*WORK TO BE COMPLETED*.
According to the excerpt on counting numbers written with a given array of digits, what does the boolean lead indicate in the dfs function? Please answer in one sentence.
##### EXCERPT TO READ #####
Given an array of digits which is sorted in non-decreasing order. You can write numbers using each digits[i] as many times as we want. For example, if digits = ['1','3','5'], we may write numbers such as '13', '551', and '1351315'.

Return the number of positive integers that can be generated that are less than or equal to a given integer n.

 

Example 1:

Input: digits = ["1","3","5","7"], n = 100
Output: 20
Explanation: 
The 20 numbers that can be written are:
1, 3, 5, 7, 11, 13, 15, 17, 31, 33, 35, 37, 51, 53, 55, 57, 71, 73, 75, 77.

Example 2:

Input: digits = ["1","4","9"], n = 1000000000
Output: 29523
Explanation: 
We can write 3 one digit numbers, 9 two digit numbers, 27 three digit numbers,
81 four digit numbers, 243 five digit numbers, 729 six digit numbers,
2187 seven digit numbers, 6561 eight digit numbers, and 19683 nine digit numbers.
In total, this is 29523 integers that can be written using the digits array.

Example 3:

Input: digits = ["7"], n = 8
Output: 1

 

Constraints:

  • 1 <= digits.length <= 9
  • digits[i].length == 1
  • digits[i] is a digit from '1' to '9'.
  • All the values in digits are unique.
  • digits is sorted in non-decreasing order.
  • 1 <= n <= 109

Solutions

Solution 1: Digit DP

This problem essentially asks for the number of positive integers that can be generated from the digits in digits within the given range $[l, .., r]$. The count depends on the number of digits and the value of each digit. We can solve this problem using the Digit DP approach. In Digit DP, the size of the number has little impact on the complexity.

For the range $[l, .., r]$ problem, we generally convert it to the problem of $[1, .., r]$ and then subtract the result of $[1, .., l - 1]$, i.e.,

$$ ans = \sum_{i=1}^{r} ans_i - \sum_{i=1}^{l-1} ans_i $$

However, for this problem, we only need to find the value for the range $[1, .., r]$.

Here, we use memoization to implement Digit DP. We start searching from the top, get the number of solutions at the bottom, and return the answers layer by layer until we get the final answer from the starting point.

The basic steps are as follows:

We convert the number $n$ into a string $s$ and denote the length of the string $s$ as $m$.

Next, we design a function $\textit{dfs}(i, \textit{lead}, \textit{limit})$ to represent the number of solutions from the current $i$-th digit to the last digit of the string. Here:

  • The integer $i$ represents the current position in the string $s$.
  • The boolean $\textit{lead}$ indicates whether the current number contains only leading zeros.
  • The boolean $\textit{limit}$ indicates whether the current position is restricted by the upper bound.

The function executes as follows:

If $i$ is greater than or equal to $m$, it means we have processed all digits. If $\textit{lead}$ is true, it means the current number is a leading zero, and we should return $0$. Otherwise, we should return $1$.

Otherwise, we calculate the upper bound $\textit{up}$. If $\textit{limit}$ is true, then $\textit{up}$ is the digit corresponding to $s[i]$. Otherwise, $\textit{up}$ is $9$.
##### EXTRACTED ENTRIES #####
{"compound": "Tl₂ZnI₄", "space_group": "P2₁", "method": "DFT-HSE06", "calculated bandgap [eV]": 3.55}
{"compound": "Na₂CeNpCl₈", "space_group": "P1̄", "method": "r2SCAN+U", "μ_0M [T]": 0.16}
{"compound": "Rb₂LiDyCl₆", "space_group": "P2₁/c", "method": "r2SCAN+rVV10", "valence-band separation E_v1 − E_v2 [eV]": 0.00}
{"compound": "Ba₄Ga₃Ge", "space_group": "Pmm2", "method": "DFT-r2SCAN", "cell volume per atom [Å3/atom]": 35.2}
{"compound": "Mn₂Al₅", "space_group": "C2/m", "method": "DFT-r2SCAN", "plasma energy ħω_p [eV]": 3.12, "root mean square (RMS) electron velocity on the Fermi surface [×10⁵ m/s]": 3.83, "interconnect figure of merit ρλ [×10⁻¹⁶ Ω m²]": 20.7, "minimum plasma energy ħω_p [eV]": 2.77, "ħω_p (max) [eV]": 3.35, "resistivity–mean free path product along the best axis [×10⁻¹⁶ Ω m²]": 18.1}
{"compound": "BaAgAl₆", "space_group": "P4/mmm", "method": "DFT-r2SCAN", "worst-axis ρ_0λ [×10⁻¹⁶ Ω m²]": 39.7}
{"compound": "MgTiCu₄Zn₂", "space_group": "P4/mmm", "method": "DFT-r2SCAN", "shortest Cu–Zn distance [angstrom]": 2.56, "shortest Ti–Cu distance [angstrom]": 2.56, "shortest Mg–Cu distance [angstrom]": 2.62}
{"compound": "Ba2Ga7Si", "space_group": "P-4m2", "method": "DFT-r2SCAN", "electron occupation of the 5p subshell per barium atom": 5.9, "occupied Ba 5p band centre relative to E_F [eV]": -13.81, "electron occupation of the 4s subshell per gallium atom": 1.1, "occupied Ga 4s band centre relative to E_F [eV]": -6.51, "electron occupation of the 4p subshell per gallium atom": 2.3, "occupied Ga 4p band centre relative to E_F [eV]": -3.42}
{"compound": "NiAsO₄·H₂O", "space_group": "C2/c", "method": "r2SCAN+U", "shortest H–O distance [angstrom]": 0.99, "shortest As–O distance [angstrom]": 1.69, "shortest Ni–O distance [angstrom]": 1.87}
{"compound": "ordered BaHf₀.₅Ti₀.₅O₃", "space_group": "P4mm", "method": "DFT-r2SCAN", "effective mass of holes in the a–b plane [mₑ]": 1.1}
{"compound": "Pd₂Zn", "space_group": "P3̄m1", "method": "DFT-r2SCAN", "spectral reflectance R(λ) at 450 nm [%]": 56, "spectral reflectance R(λ) at 550 nm [%]": 57, "spectral reflectance R(λ) at 633 nm [%]": 58, "spectral reflectance R(λ) at 650 nm [%]": 60}
{"compound": "FeIr₄Ga₃", "space_group": "P4/mmm", "system": "193Ir nuclear gamma resonance (NGR) spectrum", "method": "DFT-r2SCAN", "δ(Ir) relative to metallic Ir [mm/s]": -1.04}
#####
*EXERCISE ANSWER*.
It indicates whether the current number contains only leading zeros.